Personal income tax was behind estimates. “Year to date, [personal income tax is] $1.298 billion, $16.7 million below estimate, 7.8% below last year,” Vieuxco said; he added that some improvement was expected in February because “last year had some unique factors that will not be present this year.”

Severance tax collections were markedly weak in January. Vieuxco reported $19.9 million in January severance tax versus an estimate of $48 million, and year‑to‑date severance revenues of $147.6 million that were roughly $60 million below estimate and 12.1% below last year. He cautioned that a portion of severance receipts often carry over into the first days of the next month and that February collections likely will look better. He noted the decline largely reflected lower commodity prices over the last two years and that recent colder weather has begun to push natural gas prices and related severance receipts higher.

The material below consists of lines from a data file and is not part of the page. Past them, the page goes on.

1.925837], [4.03483, 6.745071, 1.925837], [8.02967, 5.387958, 3.745135], [5.372063, -0.014925, 3.740859], [8.063246, -2.671292, 3.995241], [5.380841, 5.419516, 3.740859], [2.723234, 0.016633, 3.745135], [5.660785, 0.846404, 13.503528], [5.092119, 4.558187, 13.503528], [1.858883, 0.294671, 13.501378], [4.033055, -1.327895, 13.749637], [8.894021, 5.10992, 13.501378], [4.847456, 6.470747, 11.680321], [6.98007, 4.861744, 11.680446], [3.772834, 0.542847, 11.680446], [5.905448, -1.066155, 11.680321], [8.063246, -2.671292, 11.642364], [4.033055, -1.327895, 9.766953], [8.851304, 5.116942, 9.766953], [5.648941, 0.805499, 9.766953], [5.103963, 4.599092, 9.766953], [1.9016, 0.28765, 9.766953], [5.905448, -1.066155, 7.853584], [5.376452, 2.702296, 7.887504], [4.847456, 6.470747, 7.853584], [6.98007, 4.861744, 7.853459], [3.772834, 0.542847, 7.853459], [5.092119, 4.558187, 6.030377], [1.858883, 0.294671, 6.032527], [4.033055, -1.327895, 5.784268], [8.894021, 5.10992, 6.032527], [5.660785, 0.846404, 6.030377]]}}], "run_times": ["r²SCAN equation of state in the DFT code (1 atoms): 7 s on 16 vCPUs (AMD EPYC).", "vibrations with the learned potential PET-OMat (108 atoms): 112 s on 16 vCPUs (AMD EPYC).", "search for sites, and vibrations, with the learned potential PET-OMat, 4 runs (88 to 108 atoms): 81 to 229 s each on 16 vCPUs (AMD EPYC).", "r²SCAN relaxation, 5 runs (88 to 108 atoms): 40 to 471 s each on 16 vCPUs (AMD EPYC, Intel Xeon).", "r²SCAN relaxation, 10 runs (88 to 108 atoms): 375 to 1,874 s each on 60 vCPUs (AMD EPYC).", "search for the boundary's structure with the learned potential PET-OMat, 3 runs (88 to 100 atoms): 59 to 96 s each on 16 vCPUs (AMD EPYC)."]}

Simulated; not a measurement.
{"material": "amorphous Ge₃₆Se₃₅Te₂₉", "family": "selector and phase-change alloys", "design": {"base": "Ge", "second": "Te", "second_percent": 29, "third": "Se", "third_percent": 35, "fourth": null, "fourth_percent": 0}, "nominal_atomic_percent": {"Ge": 36.0, "Se": 35.0, "Te": 29.0}, "method": "One cell of this glass, which learned potentials quenched from the melt and DFT then relaxed. One cell's values scatter about the glass's. The melts were cooled under a load, which was chosen to bring six trial glasses near their measured densities. So fast a quench leaves more disorder than a real glass has, and the composition may really crystallise or unmix. VASP then calculated the cells in r²SCAN+rVV10 at one k-point, without spin. A cell counts as relaxed if no force is over 0.15 eV/Å. A learned potential proposes how the ions follow a strain or a field, and directions in which it slides are pinned. That can leave one cell's modulus a fifth too high. The moduli are Voigt's averages, an upper bound. Neighbours are counted within 0.4 Å of the sum of their covalent radii but not across four-membered rings, and their means are over the atoms. The mean bond length averages each kind of bond's median. The formation energy is from the elements' crystals and molecules, whose runs had their own cutoff and k-meshes, with no correction. The electrons' responses are plain r²SCAN's. The spectrum is of independent electrons on a finer mesh, with the empty bands raised by HSE06's shift. Tauc's line is fitted where α is 100,000 to 400,000 per cm. The index is at 1550 nm, from that spectrum alone. The index leaves out the defects' absorption, below the Tauc gap or under 0.25 eV in r²SCAN. A nearly gapless cell's index can be a fifth from the others'.", "check_against_measurements": {"summary": "Against measurements on chalcogenide films and glasses, this method's mean error, and its root-mean-square error in a change, were: density 3% low and 4% (32 cases, and 1 with no value); Young's modulus 14% low and 20% (32 cases); index 7% high and 11% (18 cases); dielectric constant κ 4% high and 24% (8 cases, and 2 with no value); Tauc gap 22% low and 29% (27 cases). Over amorphous materials of all sorts, they were 1% high and 2% for 50 bond lengths, and 1% high and 13% for 53 coordination numbers. Between like materials the Tauc gap did no better than predicting no change. There were too few cases to judge dielectric constant κ. No formation energy or thermal conductivity was compared.", "properties": {"density": {"bar": "met", "least_change_taken_as_resolved": "10%"}, "Young's modulus": {"bar": "missed, with an error in a change of 20%, against a bar of 13% and 44% for predicting no change", "least_change_taken_as_resolved": "22%"}, "refractive index": {"bar": "missed, with an error in a change of 11%, against a bar of 3.5% and 22% for predicting no change", "least_change_taken_as_resolved": "13%"}, "mean bond length": {"bar": "missed, with an error in a change of 2.7% among films, against a bar of 2% and 22% for predicting no change", "least_change_taken_as_resolved": "4%"}, "mean coordination number": {"bar": "missed, with an error in a change of 13% (15% among films), against a bar of 10% and 69% for predicting no change", "least_change_taken_as_resolved": "17%"}}, "failed": {"Tauc gap, between like materials": "an error in a change of 29%, against a bar of 9% and 24% for predicting no change"}}, "atoms_in_the_cell": {"Ge": 36, "Se": 35, "Te": 29}, "density_g_per_cm3": 4.792, "youngs_modulus_gpa": 20.777, "mean_coordination": 2.7, "mean_bond_length_angstrom": 2.498, "formation_energy_ev_per_atom": -0.092, "static_dielectric_constant": 14.063, "refractive_index": 3.133, "tauc_gap_ev": 0.868, "bulk_modulus_gpa": 15.447, "shear_modulus_gpa": 8.143, "electronic_dielectric_constant": 8.954, "hse06_gap_between_levels_at_gamma_ev": 1.28, "failures": [], "structure_from_the_learned_potential": {"cubic_cell_side_angstrom": 14.674, "positions_angstrom": {"Ge": [[8.452, 8.038, 11.151], [12.945, 13.606, 12.961], [7.357, 10.066, 3.711], [13.274, 11.742, 3.439], [9.673, 11.553, 5.507], [12.919, 11.338, 0.976], [1.536, 14.133, 2.16], [3.855, 9.022, 4.033], [4.512, 14.253, 0.035], [1.923, 11.115, 6.645], [3.26, 1.861, 6.989], [2.036, 2.071, 0.884], [12.977, 14.654, 9.185], [6.483, 2.727, 5.641], [8.216, 4.992, 3.381], [14.374, 4.998, 14.317], [1.329, 13.17, 9.397], [14.168, 4.495, 2.913], [0.274, 8.211, 4.123], [9.21, 2.3, 14.537], [6.356, 2.378, 9.212], [11.058, 4.701, 5.116], [3.164, 6.881, 11.178], [11.625, 4.725, 7.576], [14.168, 5.698, 11.3], [9.787, 3.101, 3.591], [12.824, 10.247, 12.606], [12.352, 7.184, 10.415], [8.402, 5.246, 14.306], [7.562, 13.75, 14.557], [5.582, 10.199, 6.873], [0.495, 2.893, 6.058], [8.068, 10.645, 9.325], [5.618, 5.035, 11.624], [10.126, 1.571, 9.079], [3.938, 10.589, 10.188]], "Se": [[7.138, 3.384, 0.403], [0.192, 7.009, 13.196], [11.691, 0.949, 7.372], [3.012, 13.073, 7.726], [7.929, 0.582, 8.861], [0.602, 12.961, 3.999], [5.774, 12.976, 13.154], [13.981, 3.578, 12.466], [1.247, 0.703, 6.517], [11.699, 13.312, 0.509], [5.045, 0.843, 5.776], [13.722, 9.119, 10.701], [6.035, 8.214, 4.583], [3.683, 5.228, 12.966], [8.842, 0.471, 13.1], [7.055, 6.717, 12.828], [12.58, 4.875, 1.195], [2.625, 3.996, 6.056], [6.903, 3.064, 11.448], [9.103, 6.035, 5.372], [4.921, 6.027, 9.666], [2.959, 1.233, 2.9], [13.916, 2.439, 4.053], [2.327, 12.022, 11.228], [6.434, 4.09, 7.568], [2.95, 12.676, 0.931], [11.329, 0.468, 10.853], [0.046, 0.753, 0.783], [10.226, 4.09, 13.323], [10.528, 7.089, 11.943], [3.923, 11.228, 5.008], [11.536, 11.984, 11.734], [2.321, 7.646, 5.24], [6.263, 0.167, 1.556], [9.618, 9.486, 4.266]], "Te": [[1.77, 4.666, 1.375], [8.379, 10.487, 11.919], [7.189, 12.27, 5.135], [9.027, 11.814, 0.789], [11.817, 7.321, 7.883], [3.554, 1.688, 13.514], [3.169, 9.123, 8.207], [10.192, 11.651, 8.086], [13.666, 6.062, 4.928], [6.621, 10.392, 1.271], [0.155, 11.518, 13.807], [0.534, 0.777, 10.34], [13.958, 3.734, 8.292], [3.867, 1.695, 9.517], [5.856, 12.102, 9.016], [3.422, 8.738, 1.496], [4.403, 9.063, 12.216], [10.601, 1.398, 1.848], [7.655, 8.172, 8.637], [0.601, 8.534, 1.573], [11.791, 9.13, 0.107], [8.883, 6.8, 1.64], [13.299, 9.877, 5.225], [11.373, 13.241, 4.43], [8.803, 1.576, 5.425], [9.988, 4.119, 9.482], [1.295, 5.786, 9.478], [5.71, 4.407, 3.815], [13.755, 12.285, 8.41]]}}, "structure_relaxed_by_dft": {"cubic_cell_side_angstrom": 14.653, "positions_angstrom": {"Ge": [[9.073, 7.211, 10.878], [12.677, 13.691, 12.938], [6.892, 10.059, 3.84], [13.011, 11.896, 3.373], [9.376, 11.509, 5.523], [12.698, 11.377, 0.923], [1.323, 14.251, 2.115], [3.25, 8.984, 4.246], [4.358, 14.038, 0.135], [1.751, 11.171, 6.872], [3.355, 1.941, 6.968], [2.114, 2.141, 0.761], [12.966, 14.607, 9.202], [6.528, 2.716, 5.529], [8.333, 4.979, 3.437], [0.029, 5.158, 14.384], [1.455, 13.235, 9.374], [14.644, 5.304, 3.085], [14.409, 8.017, 4.11], [9.364, 1.973, 14.575], [6.43, 2.319, 9.093], [11.246, 4.606, 5.091], [3.598, 6.729, 11.164], [11.795, 4.763, 7.53], [14.578, 5.737, 11.322], [9.907, 3.075, 3.572], [12.77, 10.318, 12.433], [12.622, 7.049, 10.551], [8.662, 4.957, 14.392], [7.409, 13.464, 14.626], [5.489, 10.247, 7.049], [0.606, 3.116, 6.154], [8.133, 10.406, 9.296], [6.059, 4.959, 11.626], [10.131, 1.586, 8.93], [3.971, 10.537, 10.245]], "Se": [[7.372, 3.129, 0.561], [0.494, 7.15, 13.187], [11.735, 0.891, 7.303], [3.12, 13.075, 7.68], [7.971, 0.512, 8.677], [14.622, 13.612, 3.925], [5.602, 12.766, 13.203], [14.342, 3.674, 12.569], [1.296, 0.866, 6.475], [11.278, 13.192, 0.367], [5.058, 0.868, 5.703], [13.796, 9.149, 10.645], [5.483, 8.348, 4.95], [4.055, 5.049, 12.875], [8.819, 0.129, 13.197], [7.511, 6.459, 12.886], [12.957, 5.068, 1.298], [2.774, 4.128, 6.147], [7.215, 2.936, 11.264], [9.072, 5.815, 5.527], [5.542, 6.274, 9.77], [2.884, 1.252, 2.84], [13.855, 3.239, 4.257], [2.344, 12.005, 11.215], [6.365, 4.064, 7.466], [2.721, 12.583, 1.119], [11.334, 0.749, 10.831], [0.063, 0.939, 0.564], [10.397, 3.735, 13.319], [11.083, 6.819, 12.348], [2.889, 11.25, 4.646], [11.548, 12.059, 11.451], [1.725, 7.566, 5.44], [6.127, 14.583, 1.652], [9.169, 9.464, 4.246]], "Te": [[2.159, 4.685, 1.259], [8.797, 9.744, 11.675], [6.861, 12.267, 5.262], [8.736, 11.425, 0.83], [11.866, 7.342, 8.064], [3.651, 1.475, 13.438], [3.052, 9.107, 8.282], [10.097, 11.667, 8.029], [11.951, 7.037, 4.416], [6.273, 10.186, 1.351], [14.621, 11.696, 13.738], [0.514, 0.751, 10.434], [14.049, 3.789, 8.395], [3.96, 1.704, 9.498], [6.05, 12.028, 9.372], [3.142, 8.339, 1.75], [4.194, 9.007, 12.34], [10.999, 1.427, 1.891], [7.444, 8.533, 7.716], [0.397, 8.694, 1.63], [11.767, 9.086, 14.558], [9.082, 6.679, 1.627], [13.245, 10.151, 5.233], [10.87, 13.2, 4.166], [8.76, 1.444, 5.22], [9.926, 4.155, 9.196], [1.748, 5.776, 9.525], [5.804, 4.432, 3.711], [13.95, 12.33, 8.166]]}}, "run_times": ["melt and quench on a learned NEP in LAMMPS, and an anneal on PET-MAD-S 1.6, 6 runs (100 atoms): 659 to 703 s each on 4 vCPUs (Intel Xeon).", "r²SCAN+rVV10 relaxation in VASP, 6 runs (100 atoms): 804 to 2,987 s each on 16 vCPUs (AMD EPYC, Intel Xeon).", "r²SCAN response to a field in VASP, 4 runs (100 atoms): 1,611 to 4,691 s each on 16 vCPUs (AMD EPYC, Intel Xeon).", "r²SCAN+rVV10 force constants in VASP, 4 runs (100 atoms): 386 to 636 s each on 16 vCPUs (AMD EPYC, Intel Xeon).", "r²SCAN+rVV10 elastic constants in VASP, 6 runs (100 atoms): 701 to 976 s each on 16 vCPUs (AMD EPYC, Intel Xeon).", "HSE06 levels in VASP, 4 runs (100 atoms): 184 to 280 s each on 16 vCPUs (AMD EPYC, Intel Xeon).", "r²SCAN optical spectrum in VASP, 4 runs (100 atoms): 432 to 560 s each on 16 vCPUs (AMD EPYC, Intel Xeon)."]}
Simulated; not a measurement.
{"formula": "Cs2KAgO2", "space_group": "Pnnm", "property": "refractive index and optical absorption", "method": {"name": "r²SCAN+rVV10 by independent particles, moved to HSE06's gap, without excitons, local fields, phonons or spin–orbit coupling", "program": "dft", "known_error": "In our tests on 54 crystals with direct gaps over 1.2 eV, it missed the refractive index measured below the gap by 3% on average, while Abbe numbers were about a quarter too high, and absorption near the edge was often only half the measured."}, "notes": ["The onsets share the error of HSE06's gap. In our tests on 80 compounds of Cu or Ag, HSE06 missed the measured gap by 0.35 eV on average, and was usually too narrow.", "The remaining notes are on the crystal's structure and ground state.", "r²SCAN+rVV10 puts Cu's and Ag's filled d levels too high, so such a compound's gap is typically 0.8 to 1.5 eV too narrow, and can close."], "values": {"refractive_index_at_long_wavelengths": 1.93, "electronic_permittivity": 3.74, "refractive_index_at_589_nm": 2.01, "refractive_index_at_589_nm_by_polarisation": {"along a": 1.99, "along b": 2.03, "along c": 2.0}, "birefringence_at_long_wavelengths": 0.033, "birefringence_at_589_nm": 0.042, "abbe_number": 16, "onset_of_direct_absorption_at_1_per_μm_eV": 3.37, "onset_above_band_gap_eV": 0.27, "onset_of_direct_absorption_at_10_per_μm_eV": 4.31, "direct_absorption_at_589_nm_per_μm": 0, "efficiency_of_an_ideal_solar_cell_0.5_μm_thick_by_direct_absorption_percent": 1.7}, "structure": {"cell": {"a": 6.346, "b": 11.361, "c": 4.189}, "sites": [["Cs", "4g", 0.3604, 0.2523, 0], ["K", "2a", 0, 0, 0], ["Ag", "2c", 0, 0.5, 0], ["O", "4g", 0.264, 0.6006, 0]], "relaxed_in": "r²SCAN+rVV10", "starting_structure": "a calculated one, made by putting other elements into a structure from the Materials Project or the Crystallography Open Database and relaxing it with the learned potential PET-OMat"}, "ground_state": {"method": "r²SCAN+rVV10", "program": "dft", "energy_above_hull_meV_per_atom": 48, "magnetic_order": "none"}, "notes_on_the_results": {"notes": ["Every transition is moved up by 0.94 eV, which makes the least direct gap 3.34 eV, as in HSE06. The band gap in HSE06 is 3.11 eV, and without phonons nothing is absorbed between the two.", "The transition across r²SCAN+rVV10's least direct gap, at Γ, is forbidden or nearly so: its Kane energy 2|p|²/m is under 0.01 eV. The first transition at that point whose mean Kane energy is 1 eV or more lies 0.98 eV higher.", "The polarisations' onsets lie close together: their spread, from where one reaches 1 per μm to where all do, is 0.07 eV.", "Up to 10 eV, the mean ε₂, smoothed by 0.1 eV, has peaks of 4.0 at 4.6 eV, 4.4 at 5.3 eV and 3.8 at 6.6 eV.", "Sunlight (AM1.5G) offers 1.3 mA/cm² above the band gap of 3.11 eV, of which a film 500 nm thick on a mirror, with no reflection at its front, absorbs 0.7 by direct transitions. With only the radiative loss of a perfect absorber with that gap, a film's efficiency would be 1.7%."]}, "run_times": {"this_property": ["HSE06 single point with band energies (12 atoms, 30 k-points, bands at 9 k-points): 37 s on 16 vCPUs (Intel Xeon).", "r²SCAN+rVV10 single point with independent-particle optics (12 atoms, 60 k-points, 30-point k-mesh for the optics, 114 bands, k·p interpolation between the k-points): 61 s on 4 vCPUs (Intel Xeon).", "r²SCAN+rVV10 single point with independent-particle optics (12 atoms, 60 k-points, 1 k-point for the optics, 22 empty bands): 36 s on 4 vCPUs (Intel Xeon).", "Together these used 16 vCPU-minutes."]}}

Corporate income tax produced “a very good month” in January, Vieuxco said: collections were $27.6 million, about $18.8 million above estimate and 46.7% ahead of January 2024. Interest income for the general fund was $11.9 million in January, roughly $450,000 below estimate and down 45.2% from last year; year‑to‑date interest income was $121.6 million, $34.4 million above estimate but 10.7% below the prior year.

On the state road fund, Vieuxco said overall January collections were $135.8 million, $3.1 million above estimate. He noted a $150 million one‑time appropriation that boosted last year’s miscellaneous receipts and explained that removing that item accounts for much of the year‑over‑year decline in certain categories. Vieuxco also said the Department of Highways’ year‑to‑date federal reimbursement estimate had been aggressive (he cited a $551 million annual estimate versus $487.3 million actually recorded to date).

Committee members pressed Vieuxco on causes and outlooks. Dr. Hornbuckle asked whether severance declines were “mostly prices,” and Vieuxco replied that coal prices were about 25% lower than a year ago and natural gas prices had drifted lower but recently had begun rising, which should show up in February numbers. A member asked whether pipeline links to Southern markets had helped; Vieuxco said the reopened pipeline “helped us straighten out some of the infrastructure problems of getting product to market” and that it should narrow regional price differentials.

Vieuxco also described a bookkeeping error that affected the January estimate in the December budget report. He said a departmental collections line — the large annual security dealer fee that is due in January — had been placed in the wrong month in the report, producing an inflated January estimate; the department corrected the line so monthly totals now align correctly.

Why it matters: revenue estimates drive the state’s budget planning and fund highways, education and other programs. The department’s explanation — a mix of timing, one‑time appropriations and commodity price swings — sets expectations that severance receipts may rebound if prices and export conditions remain favorable, while other revenues remain close to or above current estimates.